Thursday, June 26, 2008

Larry Becraft responds to Jon Mosley about "COLONIAL ERA PAPER CURRENCY"


Jon Mosley,

In 1789, Peletiah Webster aptly described the social damage resulting from the experiments in paper money:

"Paper money polluted the equity of our laws, turned them into engines of oppression, corrupted the justice of our public administration, destroyed the fortunes of thousands who had confidence in it, enervated the trade, husbandry and manufactures of our country, and went far to destroy the morality of our people."

You, Jon, recently stated, among other contentions, as follows:

“The Framers clearly had in mind the possibility that paper currency and things other than gold and sliver [sic] can be money.”

This and other allegations you make clearly demonstrate that you know next to nothing about the legal history of money in this country, which is long and interesting.
The idea of paper money was clearly rejected by the Philadelphia Constitutional convention, and proof thereof is found in the several notes of the Convention. Furthermore, there are a large number of cases decided before the civil war that held that only gold and silver was money. For example, in Gasquet v. Warren, 10 Miss. 514, 517 (1844), that court stated:

"It means that which in fact and law is money, which is gold or silver coin. This in law is money and nothing else is."

Of the several decisions of the U.S. Supremes, perhaps the decision in United States v. Marigold, 50 U.S. (9 How.) 560, 567-68 (1850), demonstrates the thought of that court:

"They appertain rather to the execution of an important trust invested by the Constitution, and to the obligation to fulfill that trust on the part of the government, namely, the trust and the duty of creating and maintaining a uniform and pure metallic standard of value throughout the Union. The power of coining money and of regulating its value was delegated to Congress by the Constitution for the very purpose, as assigned by the framers of that instrument, of creating and preserving the uniformity and purity of such standard of value * * *.

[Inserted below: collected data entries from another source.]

Simulation summary

[PBEsol] monoclinic LiBO2 (No. 14), -2.25% [001] uniaxial strain, lateral dimensions fixed: average nearest-neighbor distance = 1.493 Å, shortest O–neighbor distance in the first coordination shell = 1.331 Å, longest O–X distance (X = first-shell neighbor) = 1.412 Å
[PBEsol] orthorhombic ordered Sn0.5Ge1.5SiN4 (No. 44), +2% isotropic strain within the (001) plane: mean atomic volume = 10.2 Å3/atom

| Formula | Symmetry | Theory | Atomic volume [Å³ per atom] |
|---|---|---|---|
| Cs$_{3}$PtAu$_{2}$ | P6$_{3}$/mmc | DFT-PBEsol | 36.6 |
| Pt$_{2}$CuGa | Cmmm | DFT-r2SCAN | 14.0 |
| germanium monoarsenide | P6$_{3}$/mmc | r²SCAN+rVV10 | 24.3 |
| MnOsB$_{4}$ | P-6m2 | DFT-PBE | 8.4 |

Calculated properties

When orthorhombic CoFePt2 (Imm2) is calculated with r²SCAN (remark: doubtful: it includes the strain energy of another functional's geometry), the formation energy is -0.15 eV per atom. When monoclinic AlLaSiO5 (C2/c) is calculated with MACE-MPA-0 (machine-learned potential), the formation energy is -3.30 eV per atom. When tetragonal Bi3AgAs2Te2 (P-4m2) is calculated with revTPSS (remark: doubtful: it includes the strain energy of another functional's geometry), the formation energy is 0.17 eV per atom. When monoclinic RuBaN3 (C2/m) is calculated with PBEsol, the formation energy is -0.30 eV per atom. We ran AM05 on tetragonal VGe2 (I4/mmm) (remark: doubtful: it includes the strain energy of another functional's geometry) and found that its formation energy is -0.23 eV per atom. When IrOBr (Pmmn) is calculated with PBEsol (remark: doubtful: it includes the strain energy of another functional's geometry), the formation energy is -0.29 eV per atom. We ran WC on AlP (P63/mmc) and found that its formation energy is -0.34 eV per atom. Experimentally, AlP (F-43m) has a formation enthalpy of -166.5 kJ/mol (single crystal, 298 K). When tetragonal Zn2Mn (P4/mmm) is calculated with r²SCAN (remark: not the ground state; doubtful), the formation energy is 0.11 eV per atom. When monoclinic GeWSSe3 (Pm) is calculated with r2SCAN+rVV10, the formation energy is -0.34 eV per atom. We ran PET-OMat-S (machine-learned potential) on orthorhombic AlGaPAs (Pmm2) and found that its formation energy is -0.46 eV per atom. We ran HSE06 on rhombohedral CdNaI3 (R-3) (remark: doubtful: it includes the strain energy of another functional's geometry) and found that its formation energy is -1.02 eV per atom. When monoclinic Ga5NiCoLa (C2/m) is calculated with HSE06 (remark: doubtful: it includes the strain energy of another functional's geometry), the formation energy is -0.48 eV per atom.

Simulation summary

I4/mcm W5Si3(100) on Ia-3 Sc2O3(100)
functional: r2SCAN+rVV10
minimum interfacial distance: 1.91 Å
interfacial dipole: 2.46 eV

cubic BeSe(100) with a hexagonal NbSe2(0001) overlayer, coincidence cell 3
functional: r2SCAN+rVV10
minimum interfacial distance: 2.26 Å
interfacial dipole: -0.0529 eV

cubic MgSe(100) with a tetragonal MnIr(101) overlayer
functional: r2SCAN+rVV10
minimum interfacial distance: 2.59 Å
interfacial dipole: 1.63 eV

trigonal SrZn2P2(0001) with a hexagonal AuSn(10-10) overlayer
functional: r2SCAN+rVV10
minimum interfacial distance: 2.59 Å
interfacial dipole: -0.158 eV

trigonal BaMg2P2(10-11) with a fcc Au(110) overlayer, coincidence cell 3
functional: r2SCAN+rVV10
minimum interfacial distance: 2.44 Å
interfacial dipole: 2.22 eV

Fm-3m Au(111) on P-3c1 Mg4Ta2O9(0001), fit 2
functional: r2SCAN+rVV10
minimum interfacial distance: 2.70 Å
interfacial dipole: 0.725 eV

cubic Ge(100) with a cubic SrZrO3(100) overlayer
functional: r2SCAN+rVV10
minimum interfacial distance: 1.97 Å
interfacial dipole: -3.42 eV

Fm-3m Co(111) on P63/mmc MnTe(10-12)
functional: r2SCAN+rVV10
minimum interfacial distance: 2.56 Å
interfacial dipole: 1.31 eV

| Crystal | System | Theory | Remark | Initial-state In 1s binding-energy shift (relative to its element's mean in the defect-free film) [eV] | Initial-state In 1s binding-energy shift (relative to the same atom without the defect) [eV] |
|---|---|---|---|---|---|
| low-density amorphous InGaZnO₄ (5.53 g/cm³) | In atom (bonded to 6 O; 3.89 Å from the defect) at an O vacancy holding one H (charge -1; as H on metal; the missing O was bonded to 2 In and 1 Zn; nearest metals Zn at 1.7 Å, In at 1.7 Å, In at 2.3 Å, Zn at 3.2 Å and In at 3.3 Å) | r2SCAN meta-GGA | not checked against measurements; a learned potential made the glass; metals trap two of the electrons, and in HSE06 such forms are almost never as stable as charge +1; without the cell's charged background, about 0.2 eV higher per unit of positive charge; with the core hole its sign may differ | -0.45 | -0.05 |
| a-InGaZnO (In:Ga:Zn = 2:1:2) | In atom (bonded to 5 O; 2.68 Å from the defect) at interstitial H (charge -1; as a hydroxyl; nearest metals Zn at 2.6 Å, In at 2.7 Å, In at 2.7 Å, In at 2.8 Å and Zn at 3.0 Å) | r2SCAN meta-GGA | not checked against measurements; a learned potential made the glass; metals trap two of the electrons, and in HSE06 such forms are almost never as stable as charge +1; includes a lasting rearrangement of the glass; without the cell's charged background, about 0.2 eV higher per unit of positive charge; with the core hole its sign may differ | 0.12 | 0.23 |
| a-InGaZnO (In:Ga:Zn = 5:1:3) | In atom (with a share of the trapped electrons; neighbours O at 2.08, 2.22, 2.28 and 2.59 Å; nearest metal In at 2.84 Å; 2.0 Å from the defect) at an O vacancy (charge 0; the missing O was bonded to 3 In and 1 Ga; nearest metals In at 2.0 Å, In at 2.1 Å, In at 2.3 Å, Ga at 2.6 Å and In at 3.5 Å) | r2SCAN meta-GGA | not checked against measurements; a learned potential made the glass; it may ionize in a larger cell; with the core hole its sign may differ | 0.37 | 0.44 |
| a-InGaZnO (In:Ga:Zn = 4:2:3) | In atom (bonded to 6 O; 3.63 Å from the defect) at interstitial H (charge -1; as H on metal; nearest metals Ga at 1.8 Å, In at 1.8 Å, Zn at 2.5 Å, In at 2.8 Å and Ga at 2.8 Å) | r2SCAN meta-GGA | not checked against measurements; a learned potential made the glass; usually not the lowest form at this charge; without the cell's charged background, about 0.2 eV higher per unit of positive charge; with the core hole its sign may differ | -0.57 | -0.23 |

"If the medium which the government was authorized to create and establish could immediately be expelled, and substituted by one it had neither created, estimated, nor authorized  one possessing no intrinsic value  then the power conferred by the Constitution would be useless  wholly fruitless of every end it was designed to accomplish. Whatever functions Congress are, by the Constitution, authorized to perform, they are, when the public good requires it, bound to perform; and on this principle, having emitted a circulating medium, a standard of value indispensable for the purposes of the community, and for the action of the government itself, they are accordingly authorized and bound in duty to prevent its debasement and expulsion, and the destruction of the general confidence and convenience, by the influx and substitution of a spurious coin in lieu of the constitutional currency."

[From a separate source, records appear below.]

YInO₃ [R3c] by HSE06 hybrid DFT => theoretical band gap 4.24 eV; vs lab value: YInO3 (P63cm): band gap = 3.8 eV (powder, diffuse reflectance edge)
3C-SiC, +2.4% uniaxial strain along [110] by DFT (PBEsol) => theoretical band gap 1.01 eV; vs lab value: unstrained SiC (β (cubic, 3C), F-43m): band gap = 2.3 eV
wurtzite BeTe, +1.5% biaxial strain in the (0001) plane, other dimensions held by HSEsol => theoretical band gap 2.90 eV; vs lab value: unstrained BeTe (F-43m): band gap = 2.8 eV
Ge₃Si [R3m] by DFT-LDA => theoretical band gap 0.26 eV
TlGaTe₂, 2D sheet by HSE06@PBE => theoretical band gap 1.27 eV
Mg₄SnN₄ [P-43m] by DFT (PBE) => theoretical band gap 0.28 eV
ScN [F-43m], on the lattice of InN by B3LYP => theoretical band gap 3.99 eV; vs lab value: unstrained ScN (Fm-3m): band gap = 0.9 eV
La2YScO6 [Amm2] by revPBE => theoretical band gap 3.40 eV
MnSnSe₃ [R3], +2% uniaxial strain along [0001] by r2SCAN meta-GGA => theoretical band gap 0.00 eV
Li2Sb2O3Te3 [R3] by DFT (PBEsol) => theoretical band gap 0.00 eV
Sr₂AlTaO₆ [P4/mmm], -0.5% uniaxial strain along [100] by DFT (PBE) => theoretical band gap 1.11 eV
fluorite-type Al₂Cu, at 5 GPa by DFT (PBE) => theoretical band gap 0.00 eV; vs lab value: Al2Cu (Al2Cu type, I4/mcm) at ambient pressure: band gap = 0 eV (a metal, no gap)
L12 NbRu₃ [Pm-3m], at 7.5 GPa by DFT-LDA => theoretical band gap 0.00 eV; vs lab value: NbRu3 (phase not stated) at ambient pressure: band gap = 0 eV (a metal, no gap)
CsYF₄ [R-3m] by HSE06@PBE => theoretical band gap 9.05 eV
Si2GeSn [P-4m2], +0.75% biaxial strain in the (001) plane by HSE06 hybrid DFT => theoretical band gap 0.66 eV
ZrTiO₄ [Pnc2] by r2SCAN meta-GGA => theoretical band gap 3.59 eV; vs lab value: ZrTiO4 (alloy, Pbcn): band gap = 3.65 eV (diffuse reflectance at room temperature)
TaNb₂HfC₃ [R3m], on the lattice of TaNb2VC3 by DFT (PBEsol) => theoretical band gap 0.00 eV
ZrCrN₂ [P-3m1], on the lattice of ZrMoN2 by HSE06 hybrid DFT => theoretical band gap 0.00 eV
TiSiO4 [Cmmm], +1.5% biaxial strain in the (001) plane by B3LYP => theoretical band gap 2.98 eV
CTi₃O₈ [R3m] by HSEsol => theoretical band gap 4.39 eV
B1 AlSb by TPSS => theoretical band gap 0.00 eV; vs lab value: AlSb (F-43m): band gap = 1.6 eV (300 K)
KTaO₃ [Pm-3m], -3.6% biaxial strain in the (001) plane by DFT-LDA => theoretical band gap 2.18 eV; vs lab value: KTaO3 (Pm-3m): band gap = 3.6 eV (n-type)
SiO₂ [C2/c], -0.75% uniaxial strain along [100] by HSE06@PBE => theoretical band gap 7.65 eV; vs lab value: unstrained SiO2 (quartz, P3121): band gap = 9.0 eV (approximate)
GaVC₂ [P3m1], +3.6% biaxial strain in the (0001) plane by DFT-LDA => theoretical band gap 0.00 eV
Mg4SnGeSi2O12 [P1], +2% biaxial strain in the (100) plane by HSE06 hybrid DFT => theoretical band gap 4.53 eV
SnSiO₄ [C2], +1.2% biaxial strain in the (010) plane by HSE06@PBE => theoretical band gap 4.08 eV
SnTiO2Se [Pmm2] by revPBE (remark: doubtful: it relaxed to a cell whose proportions differ from the given one's by over 8%) => theoretical band gap 0.71 eV
PtIr₃ [P2/m] by DFT-LDA => theoretical band gap 0.00 eV
HfTa₂C₂Si [P3m1], +3% shear strain between [0001] and [1-100] by rev-vdW-DF2 => theoretical band gap 0.00 eV
LuInAsCl, 2D sheet by DFT (PBEsol) => theoretical band gap 1.57 eV
Mg₃HgF₈ [Pmmm] by HSE06@PBE => theoretical band gap 4.84 eV
CuCd₂GaS₄ [I-42m], -2.4% biaxial strain in the (100) plane by PBE+D3(BJ)+U => theoretical band gap 1.04 eV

You may read this decision here:

http://caselaw.lp.findlaw.com/scripts/getcase.pl?navby=case&court=US&vol=50&page=560

I have a wide variety of cites to and quotes from cases of this period posted here:

http://home.hiwaay.net/~becraft/MONEYbrief.html

Where did we get federal “legal tender paper money”? During the civil war, Chase was Treasury Secretary and he developed the idea (as published in the Annual Reports of the Treasury) of issuing federal notes to finance the war. Congress followed suit and issued those notes, later making them a legal tender. Chase was later appointed to the Supreme Court as Chief Justice, and I suspect that the reason for doing so was to insure he would uphold the constitutionality of those legal tender acts. However, he disappointed everyone when the Court took cert on a case from Kentucky; see Hepburn v. Griswold, 75 U.S. 603, 625 (1869). In this case, Chase concluded that his own acts of advocating legal tender paper were unconstitutional. I attach hereto a copy of the decision in Hepburn.

Only when the Court was packed with a couple of railroad lawyers did it decide to rehear this question. Then in the Legal Tender Cases, the power to issue such notes during war was upheld. That decision could not isolate where this legal tender power was found in the constitution; it merely pointed to the constitution and by fiat declared that such power was there.

This issue is long and complex. It would benefit you if you would at least minimally educate yourself about the legal history of this issue.